Gunler, a German witness of these tragic events, wrote in his memoirs: “The Armenians attacked Muslim settlements, killing everybody, cutting them up with swords and bayoneting. Several days after the genocide, the corpses of 87 Azerbaijanis were pulled out from a grave. Their ears and noses were cut off, their abdominals were ripped up and genitals chopped off. The Armenians showed no mercy to the children and elderly people.”

It is critical to recall that the Armenians did not stop at killing Azerbaijani Muslims during this period of time. Over 3,000 Mountain Jews, who have been living in Guba for over 1,500 years, were massacred by the Armenians alongside Azerbaijani Muslims. The death toll in Guba researched almost 20,000, of which 16,000 were Muslim Azerbaijanis.

Several years ago, I published a book titled Women and Jihad, where I documented how the Armenians were among the first groups to employ ethno-nationalist terrorism in their struggle against continued Ottoman rule: “During this period, Armenian nationalists led by the Dashnaks and Hunchaks pursued armed struggle in order to try to establish an independent Armenian state.” Inspired by the idea of a Greater Armenia, they took advantage of the Bolshevik Revolution to wage a genocide in order to obtain their political aspirations.

Prominent political scientist Guenter Lewey recounted: “The Hunchaks embraced political terror as a means of eliminating opponents, spies and informers. Article 6 of the Program of the Hunchak Party stated: ‘The time for general revolution in Armenia will be when a foreign power attacks Turkey externally. The party shall revolt internally.’” The Hunchak Program included “arming the people, sabotage, execution of government officials as well as Armenian traitors and so forth.”

McCarthy stressed: “The basic principles of Mao Tse-Tung of China, General Vo Nguyen Giap in Vietnam and Fidel Castra in Cuba bear striking similarities to those of the Dashnaktsutiun in Anatalia.” In my book, I noted: “Their tactics were a precursor to later separatist groups in the post-World War II era.” Indeed, ASALA and the instigators of the Khojaly Genocide learned much from these Armenian groups how to wage terror attacks.

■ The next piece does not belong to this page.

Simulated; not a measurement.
{"formula": "PbYb2AlF9", "space_group": "P-1", "property": "Bader charges", "method": {"name": "r²SCAN, with Bader's analysis of the density", "program": "our DFT code", "known_error": "In our tests on over 100 crystals, our DFT code's and VASP's mean charges of an element differed by 0.01 e in the median, and by about 0.3 e at most, in perchlorates, where our DFT code's match a calculation with all the electrons."}, "notes": ["Sites are numbered by element in the order of the structure's list, and are given only where an element's atoms differ by 0.05 e or more.", "A Bader charge is not an oxidation state: in a salt it's usually smaller, and in an alloy it also counts how the atoms share the space.", "Our own script averages the atoms' charges, and gives any maximum of the density on a bond between two like atoms of a non-metal or metalloid to those atoms.", "The values leave out spin–orbit coupling.", "The remaining notes are on the crystal's structure and ground state.", "r²SCAN binds trivalent Yb too weakly, by about 0.6 eV for each Yb atom beyond its usual error, and divalent YbCl₂ by 0.4, in our tests against measurement. It also puts Yb's filled 4f levels too high, which narrows the gap of a compound of divalent Yb or closes it.", "r²SCAN can give a metal moments that are too large, or that the real one lacks, and can choose the wrong order."], "caution": "Some of these results are doubtful; see the notes after them.", "values": {"mean_charges_e": null}, "structure": {"cell": {"a": 5.412, "b": 5.481, "c": 12.782, "alpha": 93.61, "beta": 102.46, "gamma": 88.29}, "sites": [["Pb", "2i", 0.2946, 0.312, 0.43], ["Yb", "2i", 0.0625, 0.7867, 0.1067], ["Yb", "2i", 0.428, 0.7152, 0.8676], ["Al", "2i", 0.2674, 0.281, 0.6976], ["F", "2i", 0.0092, 0.3098, 0.5878], ["F", "2i", 0.0812, 0.4642, 0.7843], ["F", "2i", 0.2344, 0.1447, 0.1713], ["F", "2i", 0.2497, 0.4659, 1.0004], ["F", "2i", 0.177, 0.0252, 0.7638], ["F", "2i", 0.2426, 0.9555, 0.9786], ["F", "2i", 0.3872, 0.5808, 0.6814], ["F", "2i", 0.4684, 0.6933, 0.1808], ["F", "2i", 0.4438, 0.1111, 0.6173]], "relaxed_in": "r²SCAN", "starting_structure": "a guess, made by putting other elements into another crystal's structure, and relaxing or resizing it with learned potentials"}, "ground_state": {"method": "r²SCAN", "program": "our DFT code", "energy_above_hull_meV_per_atom": 48, "magnetic_order": "ferromagnetic", "kind_of_order_is_decided_in_this_method": false}, "notes_on_the_results": {"notes": ["A run for this analysis departs from the ground state's: a moment differs by 0.18 μB. So one of the two isn't converged, or they are in different states. For that reason its figures, which follow, don't count as the crystal's values.", "Bader charges, in e, as each element's mean: Pb +1.05, Yb +1.99, Al +2.63 and F −0.85.", "Where an element's atoms differ, their charges by site are: F1 −0.87, F2 −0.86, F3 −0.81, F4 −0.84, F5 −0.87, F6 −0.82, F7 −0.87, F8 −0.86 and F9 −0.88.", "The atoms' regions have mean volumes, in Å³, of: Pb 29.6, Yb 13.2, Al 3.0 and F 14.0.", "The remaining notes are on the crystal's structure and ground state.", "The crystal's relaxation moved far from the starting structure.", "The magnetic order is undecided, since the lowest states are too close to rank with confidence.", "The ground state's Fermi level lies less than 0.1 eV below a gap of about 0.9 eV, with 2 holes between them for every 26 atoms.", "With an open 4f shell on Yb, the crystal may really have a gap: in our tests r²SCAN left none in NaYbS₂, to which HSE06 gave 2.2 eV."]}, "run_times": {"this_property": ["Our DFT code, r²SCAN single point with Bader charges, with its SCF unconverged (26 atoms, 288 k-points, spin-polarised): 19 min on 16 vCPUs (Intel Xeon).", "Our DFT code, r²SCAN single point with Bader charges (26 atoms, 288 k-points, spin-polarised): 53 min on 32 vCPUs (Intel Xeon).", "Together these used 34 vCPU-hours."]}}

In July 2007, Azerbaijani academics began extensive research on the mass grave from this period in Guba, which was completed in September 2008. The research has discovered the remains of more than 400 people belonging to different age groups in the mass grave. Of these, 50 belong to children, more than 100 to women and others mainly to elderly men. It has been established that along with Azerbaijanis the mass grave contains the remains of brutally murdered Lezghins, Jews, Tats and other ethnic groups living in Guba. A genocide memorial in Guba was built on this location by the Azerbaijani government in memory of this grave crime against humanity that occurred in 1918.